Discussion in 'Video capturing from analog sources' started by darrellg1, Sep 16, 2004.

  1. darrellg1

    darrellg1 Member

    Joined:
    Sep 16, 2004
    Messages:
    9
    Likes Received:
    0
    Trophy Points:
    11
    I have a dual AMD 2.0 GHz pc (200 MHz FSB)
    1 gig ram
    creative labs soundblaster live (pci)
    scsi dvd rom
    sony 710a dual layer dvd burner (using atapi to scsi adapter)
    scsi ultra 160 70 gig hdd
    agp nvidia GeForce 4800 se with svideo/composite in & out

    I am wanting to take some old tapes and move them to dual layer dvds with no quality loss. I do not currently have the disk space to bring an entire movie to the hard drive uncompressed first (i have close to 50 gig free).
    I'm hoping there is a program that could take the video as it comes in and burn it, while deleting the part that is already burned to make space for the part that isnt. I think that is just wishful thinking though.
    Proviced that my wish is not possible, I need a program or programs that will compress the video to 8.5 gig (dual layer size.. duu) on the fly and put them back out to dvd with as little quality loss as possible.
    BTW, what kind of space would an uncompressed 90 minute movie take up on a hard drive?
    Any advice is appreciated.
    Darrell
     
  2. turkey

    turkey Regular member

    Joined:
    Jan 4, 2004
    Messages:
    154
    Likes Received:
    0
    Trophy Points:
    26
    hi,
    if "no quality loss" is essential here then i think you are out of luck. there may be a program that can do what you are asking (i've never seen one) but the quality would certainly be sub-par, if not plain crap.

    your first option would be to simply get another hard drive, captureing to a dedicated hard drive is ideal for maintaining quality. it looks like you perfer scsi but honestly a second 80 or 120 Gbyte IDE drive for $60 to $80 will do the trick. then you can use all the good software tools to get the job done right, instead of just half-assed.

    alternativly, you could use what you already have, but capture in a compressed format, as in, directly to mpeg2. this would save all kinds of hard drive space but the quality may turn out to be less then desired...

    hope that helps, have a good one...
     
  3. darrellg1

    darrellg1 Member

    Joined:
    Sep 16, 2004
    Messages:
    9
    Likes Received:
    0
    Trophy Points:
    11
    Hey, thanks for the reply!

    I did some reading on the HuffyUV codec. It seems with it that I would have sufficient disk space. Will the rendered AVI be an appropriate format to burn to dvd, or will I have to change it to another format? If needing to be changed, any program recommendations?
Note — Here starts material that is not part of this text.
Within ML-r²SCAN+U, a (010)-oriented surface of monoclinic MgP4O11 in P21/c (from the bulk band edges) is found to have an ionization potential of 9.84 eV.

    One last question. Any particular program I should use to burn the final file to dvd?

    Darrell
     
  4. turkey

    turkey Regular member

    Joined:
    Jan 4, 2004
    Messages:
    154
    Likes Received:
    0
    Trophy Points:
    26
    indeed the huffyuv codec is the best compromise between quality and compression, in fact, the quality is lossless. however, while the compression is good compared to other codecs or formats, you have to bet on a compression ratio of about 600MB per min. for a 90 min capture that would be 54 Gigs, and that does not include space to encode the file to mpeg2 for authoring or burning. the 50 gigs of space you have is not enough to capture lossless video...

    one thing you might want to try is captureing to DV AVI format. usually people can't capture to this format cuz their computer is not fast enough, but i think you might get away with it. capturing DV AVI diretly from an analog source is not lossless but is very close, so the quality is still very high (much better then capturing to mpeg2). the real advantage is that DV AVI is also highly compressed. 90 mins of tape may only take up 20 gigs, leaving you enough room to do the encoding and what not.

    Cinema Craft Encoder, TMPGEnc 3.0, and Mainconcept Mpeg Encoder are excelent mpeg2 encoders. the Mainconcept encoder also comes with a nice little analog capture tool that i have used to capture directly to DV AVI and have had great results.